Healthcare providers and educators receive training and support to better identify and respond to individuals at risk of harming themselves or others.
State and local law enforcement, prosecutors, and courts receive funded technical assistance to implement Extreme Risk Protection Order (ERPO) programs more effectively.
States receive predictable one-year grants ($200K–$500K) to build ERPO coordination capacity without requiring local budgets to cover initial costs.
One-year grants may be too short for states and localities to establish lasting ERPO systems, risking program disruption unless additional funding is provided.

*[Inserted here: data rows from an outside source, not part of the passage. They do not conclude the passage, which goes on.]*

First-principles data

- Ir3Zn7 (C2/m), (100) surface plane, 20.0 Å film: r2SCAN+SOC (remark: doubtful: it includes the strain energy of another functional's geometry) surface energy 1.8 J/m2
- Cs2CdTiO4 (I-4): DFT-PBEsol median optical transition energy E_med 7.680 eV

RbIrS₂ (No. 160) by r2SCAN meta-GGA => E_form -0.83 eV atom⁻¹
Li₂Ba₃TaO₆ (No. 164) by r2SCAN meta-GGA => NN Li–O separation 1.88 angstrom, NN Ta–O separation 2.00 angstrom, NN Ba–O separation 2.80 angstrom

When Co1 Mn3 W2 (space group R3̄m, no. 166) is calculated with r²SCAN, the B0 is 203 GPa. We ran r²SCAN on Er2 Ga10 Os3 (space group P4/mbm, no. 127) and found that its B0 is 143 GPa. We ran r²SCAN on In5 Ru2 Zr4 (space group P2/m, no. 10) and found that its B0 is 100 GPa. When Ba2 Mg4 Sb1 Sn3 (space group P4̄m2, no. 115) is calculated with r²SCAN, the B0 is 41 GPa. When Cr3CoN (space group Cmcm) is calculated with r²SCAN, the B0 is 122 GPa. We ran r²SCAN on LaCu4Au (space group F-43m) and found that its B0 is 114 GPa. We ran r²SCAN on Ir4Au2B3 (space group Amm2) and found that its B0 is 249 GPa. When Ag2 Au3 Pt2 (space group C2/m, no. 12) is calculated with r²SCAN, the B0 is 160 GPa. We ran r²SCAN on Ge1 Pt2 (space group I4/mmm, no. 139) and found that its B0 is 198 GPa. We ran r²SCAN+U on Fe1 Mo2 O8 Tl1 (space group Pnma, no. 62) and found that its B0 is 28 GPa. When Ba2 Ga1 P1 Si1 (space group P2₁/m, no. 11) is calculated with r²SCAN+rVV10, the B0 is 34 GPa. When Ca4 Ni1 O6 (space group R3̄c, no. 167) is calculated with r²SCAN+U, the B0 is 125 GPa.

Calculated properties

DFT (r2SCAN) run on RbKCu2F8 [I-4] finished: E_form = -2.1 eV atom⁻¹
DFT (r2SCAN) run on SmRu3B2 [P6/mmm] finished: interband contribution to ε_2 at 0.5 eV = 57, interband contribution to ε_2 at 0.75 eV = 54, interband contribution to ε_2 at 1 eV = 55, interband contribution to ε_2 at 1.25 eV = 42, interband contribution to ε_2 at 1.5 eV = 20, interband contribution to ε_2 at 2 eV = 14
r2SCAN+U run on RbCrReO6 [C2] finished: 300 K effective density of valence-band states N_V = 8.1e+20 cm⁻³, E(VB) − E(VB−1) in the spin channel of the valence-band maximum = 0.28 eV, E_VBM − E_VBM(opposite spin) = 0.99 eV
DFT (r2SCAN) run on Ni6RhZn [P4/mmm] finished: unscreened Drude plasma frequency ħω_p = 5.62 eV, lowest principal unscreened plasma frequency = 5.30 eV, quasi-static Q_LSPR (−ε_1/ε_2) at 633 nm = 0.57, solar absorptance α_s (opaque) = 28 %, visible light transmittance of a 10 nm film = 19 %, width of the energy range where the principal components of Re ε differ in sign = 0.00 eV
DFT (r2SCAN) run on BaSiF6 (barium fluosilicate) [R-3m] finished: rigidity modulus = 28.8 GPa, modulus of elasticity = 74.8 GPa, negative ratio of transverse to axial strain = 0.30, mass per unit volume = 4.44 g/cm^3, B = 62.4 GPa, universal elastic anisotropy index = 0.85; vs experiment: density = 4.29 g/cm³ (rhombohedral)
DFT (r2SCAN) run on LiMnPaS4 [Imma] finished: energy above the hull (EAH) = 9 meV/atom, cohesive energy per atom = 4.83 eV atom⁻¹, mass per unit volume = 4.45 g/cm^3, ΔH_f (incl. SOC) = -1.554 eV atom⁻¹
r2SCAN+rVV10 run on Fr2HfS3 [Cmcm] finished: occupation n_5d per Hf atom = 2.7, occupation n_3p per S atom = 4.9, occupied S 3p band center relative to the valence band maximum = -1.53 eV
r2SCAN shifted to the HSE06 gap run on NaBaNdSi3O9 [P2_12_12_1] (remark: 4f levels left out) finished: direct absorption onset at α = 1 μm⁻¹ = 7.20 eV, calculated E_onset − E_g = 0.57 eV, direct absorption onset at α = 10 μm⁻¹ = 7.80 eV, α at 589 nm (direct transitions only) = 0.00 per μm, ideal solar cell efficiency η (thickness L = 0.5 μm, direct absorption) = 0.0 %
DFT (r2SCAN) run on HoPt3 [Pm-3m] finished: L* value = 79, CIELAB red-green coordinate a* = -5, CIELAB b* = -9, chroma C* = 10
DFT (r2SCAN) run on NbRh2Al3 [P4/mmm] finished: elastic tensor component C11 = 317 GPa, elastic tensor component C12 = 124 GPa, elastic tensor component C13 = 137 GPa, elastic tensor component C33 = 262 GPa, elastic tensor component C44 = 128 GPa, elastic tensor component C66 = 81.0 GPa
DFT (r2SCAN) run on Y5Si3 [I4/mcm] finished: electronic density of states at the Fermi level N(E_F) = 0.93 per eV per atom
r2SCAN+U+rVV10 run on NaMn2InCl6 [C2/c] finished: mean Mn spin magnetic moment including the spin polarization it induces = 5 μB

Calculated properties

Compound & Space group & Case & Method & Remark & Result \\
\hline
AlSeI & C2/m, #12 & As-on-Se substitution, 1 in 12 & HSE06+D3(BJ) & doubtful & net spin magnetic moment per cell 0.000 μ_B; maximum local spin moment 0.100 μ_B \\
grattarolaite (Fe₃PO₇) & - & neutral P on the Fe site, 33-atom cell & PBEsol & not the ground state & net spin magnetic moment per cell 38 μ_B; maximum local spin moment 3.988 μ_B \\
LaAgSeTe & R3̄m, #166 & Bi-on-Se substitution, 1 in 8 & WC & doubtful: the moment doesn't fit the electron count, so bands are partly filled on this k-mesh & net spin magnetic moment per cell 0.778 μ_B; maximum local spin moment 0.243 μ_B \\
LaYAl₂O₆ & Imm2, #44 & neutral missing Al atom, 40-atom cell & r2SCAN & - & net spin magnetic moment per cell 3 μ_B; maximum local spin moment 0.471 μ_B \\
Ag₄SiO₄ (silver orthosilicate) & P4₂/n, #86 & Cr-on-Si substitution, 1 in 4 & PBEsol & - & net spin magnetic moment per cell 2 μ_B; maximum local spin moment 1.232 μ_B \\
MgScCrS₄ & Imma, #74 & neutral Cr on the Mg site, 28-atom cell & optB88-vdW & - & net spin magnetic moment per cell 16 μ_B; maximum local spin moment 3.657 μ_B \\
Rb₅CoTeO₂ & P4/mmm, #123 & Ba-on-Rb substitution (10-fold site), 1 in 20 & DSH & doubtful & net spin magnetic moment per cell 9 μ_B \\
Ca2WO5 & C2 & Ag substituting for Ca, 1 in 8 & r2SCAN & - & net spin magnetic moment per cell 1 μ_B; maximum local spin moment 0.419 μ_B \\
MnN (manganese mononitride) & I4/mmm, #139 & P-on-N substitution, 1 in 16 & HSE06 & doubtful & net spin magnetic moment per cell 0.549 μ_B \\
Mn₂Cl₂BrI & Cm, #8 & In-on-Mn substitution (next to 3 Br and 3 Cl), 1 in 8 & rVV10 & doubtful: the moment doesn't fit the electron count, so bands are partly filled on this k-mesh & net spin magnetic moment per cell 4.667 μ_B; maximum local spin moment 4.440 μ_B \\
ordered Ga₀.₅Al₀.₅As & P3m1, #156 & Sn-on-Al substitution (site 3 of 3), 1 in 9 & LDA & doubtful & net spin magnetic moment per cell 0.000 μ_B; maximum local spin moment 0.000 μ_B \\
GaS (gallium(II) sulfide) & R3̄m, #166 & Ni-on-Ga substitution, 1 in 14 & rVV10 & - & net spin magnetic moment per cell 1 μ_B; maximum local spin moment 0.662 μ_B \\
In₁₅Ga₉Te₁₂As₂Se₁₀ & Cm, #8 & far pair & r2SCAN+D3(BJ) & doubtful & net spin magnetic moment per cell 0.444 μ_B; maximum local spin moment 0.057 μ_B \\
α-gallium oxide & R3̄c, #167 & Pd-on-Ga substitution, 1 in 16 & r2SCAN & - & net spin magnetic moment per cell 1 μ_B; maximum local spin moment 0.602 μ_B \\
P₂WO₈ & P1̄, #2 & H-on-O substitution (site 4 of 6), 1 in 32 & r2SCAN & - & net spin magnetic moment per cell 1 μ_B \\
NiRhF₆ & R3̄, #148 & Pt-on-Ni substitution, 1 in 4 & r2SCAN & - & net spin magnetic moment per cell 8 μ_B; maximum local spin moment 1.816 μ_B \\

B3LYP predicts that orthorhombic LaTaO₄ (remark: doubtful: it includes the strain energy of another functional's geometry) has an energy difference ΔE with respect to the Pbca phase of -8.110 meV per atom.
Hartree-Fock predicts that Sc₂O₃ in #167 (remark: doubtful: it includes the strain energy of another functional's geometry) has an energy difference ΔE with respect to the Pbca phase of -27.60 meV per atom.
Within GGA-PBE, MnNiO₆Te (P312) is found to have a calculated smallest direct gap of 1.11 eV. KS₂Sb (C2/c) was studied in r²SCAN, where its formation energy equals -0.9 eV/atom.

States with limited administrative or implementation capacity may receive only minimum awards and still lack the resources to fully implement comprehensive ERPO programs.
Taxpayers may bear ongoing costs if recurring federal grants are needed to sustain ERPO support beyond the initial year.
Based on analysis of 2 sections of legislative text.
Creates one-year grants of $200k–$500k from the Attorney General to States for technical assistance to support ERPO implementation.
Introduced February 9, 2026 by Brittany Pettersen · Last progress February 9, 2026
Provides one-year federal grants of $200,000 to $500,000 to each participating State so they can give technical help to state and local law enforcement, prosecutors, judges and court staff, health care providers, educators, and the state agencies that coordinate Extreme Risk Protection Order (ERPO) programs. The grants are awarded by the Attorney General and are meant to improve ERPO implementation through training, guidance, and coordination.